Although the increase won't be as large as initially feared, property owners in Estevan will be paying higher taxes in 2011.
In a year-end interview with The Mercury, Mayor Gary St. Onge predicted that an increase of .75 of a mill is likely. He added the City may also increase water bills by five per cent.
Both figures are significantly lower than those that were being tossed around during budget deliberations in December. Before council began the process of trimming the budget, a tax increase of two mills and a water bill increase of 15 per cent would have been required to cover the projected costs for 2011.
St. Onge was quick to say that council was not interested in raising either rate by that much and that some tough decisions would be required.
With many of those decisions made, St. Onge expects council will set both the mill rate and water rates in the very near future.
"I think we should be able to decide what we are going to do with the water rates and the mill at the (Jan. 10 city council) meeting or the next one," said St. Onge who added that trimming the budget is a delicate balancing act for council.
Although the work and equipment is needed, they are loathe to increase taxes a significant amount in one year.
"We could easily go a couple of mills and go 25 per cent on the water and you would get everything done, but nobody wants to do that.
"What makes it a little easier is, I don't know if we have time to do all (the work) anyway. Now, some of the equipment, the people that work for us would always like to have better equipment so I think we have to pick and choose and replace some of it as we go along. We are looking very carefully at, for example, at an oil truck. That's $140,000."
News of the likely increase for Estevan comes hot on the heels of a recent press release from the Canadian Federation of Independent Business which called on all Saskatchewan municipalities to hold the line on property taxes in 2011.

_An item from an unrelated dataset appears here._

Calculated properties

Calculations on an O atom (bonded to 1 In, 1 Ga and 1 Zn; 2.76 Å from the defect) at an O vacancy holding one H (charge -1; as H on metal; the missing O was bonded to 3 In and 1 Ga; nearest metals Ga at 1.9 Å, In at 2.6 Å, In at 2.7 Å, In at 3.1 Å and Ga at 3.2 Å) in amorphous InGaZnO4 of low density (5.53 g/cm³) with r2SCAN (remark: such values missed their lab check; a learned potential made the glass; metals trap two of the electrons, and in HSE06 such forms are almost never as stable as charge +1; includes a lasting rearrangement of the glass) yield a C_Q(¹⁷O) of 4.44 MHz and an electric field gradient asymmetry parameter of 0.62.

The CFIB contends that because cities, towns and RMs are getting an increase in their municipal operating grants (MOG) from the provincial government a tax increase isn't necessary. The MOG, as it is called, is increasing to one full percentage point of the provincial sales tax.
With the increase, the CFIB estimates Saskatchewan cities will receive more than $101 million through the program - an increase of 113 per cent from the $47 million received in 2007.

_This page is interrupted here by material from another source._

Calculations on NaPd2 (P63/mmc) with r²SCAN yield a computed band gap E_g of 0.00 eV. With HSE06, we obtain for ScOI (R-3m) a computed band gap E_g of 2.28 eV. Calculations on LiCuIn2O4 (P-3m1) with HSE06 yield a computed band gap E_g of 1.79 eV. Calculations on inverse spinel Zn2SnO4 (Imma) (start: HSE06) with GW (G0W0 from HSE06) yield a computed band gap E_g of 3.69 eV. Calculations on ZrTa (P4/nmm) with PBEsol yield a computed band gap E_g of 0.00 eV. With r²SCAN+rVV10, we obtain for Cs2Te2 (Cmmm) a computed band gap E_g of 0.60 eV. Calculations on NaTl2PO4 (P21/m) with r²SCAN yield a computed band gap E_g of 3.51 eV. With HSE06, we obtain for Zn3SCl4 (I-4m2) a computed band gap E_g of 4.57 eV. Calculations on CsGaTe2 (C2/c) with r²SCAN+rVV10 yield a computed band gap E_g of 1.82 eV. With GW (G0W0 from r²SCAN), we obtain for Ca4MgSi2N6 (C2/m) (start: r²SCAN) a computed band gap E_g of 4.00 eV. With HSE06, we obtain for Cs3As5O9 (P31m) a computed band gap E_g of 4.43 eV. Calculations on CsNbN2 (I-42d) with HSE06 yield a computed band gap E_g of 2.67 eV. With r²SCAN, we obtain for Li6BeGeSi (P-6m2) a computed band gap E_g of 0.00 eV. With DD-r²SCANH with spin-orbit coupling, we obtain for RbBr3 (I4/mcm) a computed band gap E_g of 3.81 eV. With r²SCAN, we obtain for Ba2PtGa (R3m) a computed band gap E_g of 0.00 eV. Calculations on CaHgCl4 (P-1) with HSE06 yield a computed band gap E_g of 3.84 eV.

Estevan will receive an increase of roughly $500,000 according to estimates.
"We are concerned some municipalities are already contemplating property tax hikes for 2011, despite receiving record revenue-sharing from the province," said Virginia Labbie, CFIB's policy analyst for Saskatchewan and Agri-Business.
"While many municipalities are just starting their 2011 budget deliberations, we are disappointed Saskatoon and Yorkton have already confirmed property tax hikes. Recently, Regina and Moose Jaw also proposed property tax increases of 4.13 per cent and 5.55 per cent respectively."
A recent CFIB survey found 83 per cent of Saskatchewan respondents said given this additional revenue, municipalities should avoid a property tax increase in 2011.
"There just isn't the appetite among small business owners to take another hit to their bottom line when the province has provided long-term, sustainable and predictable revenue sharing with municipalities," said Labbie.
"Small business owners work hard to live within their means and count on their city councils to do the same as they work to finalize their budgets in the new year."
When asked how municipalities should reduce spending, Saskatchewan small business owners favoured cities focusing on core municipal services, addressing the gap between municipal and private sector salaries and benefits, and contracting out city services.
The province has provided $103 million in education property tax savings in 2010 and has committed to an additional $53 million in tax savings in 2011.
"It's evident Saskatchewan business owners are concerned municipal property tax hikes will continue to erode savings from the education property tax relief delivered by the province," Labbie said. "Budgets are all about sending signals. Increasing property taxes will impact a small business owners' ability to be competitive and that is why we're urging Municipal leaders to use this additional revenue prudently and avoid a property tax hike in 2011."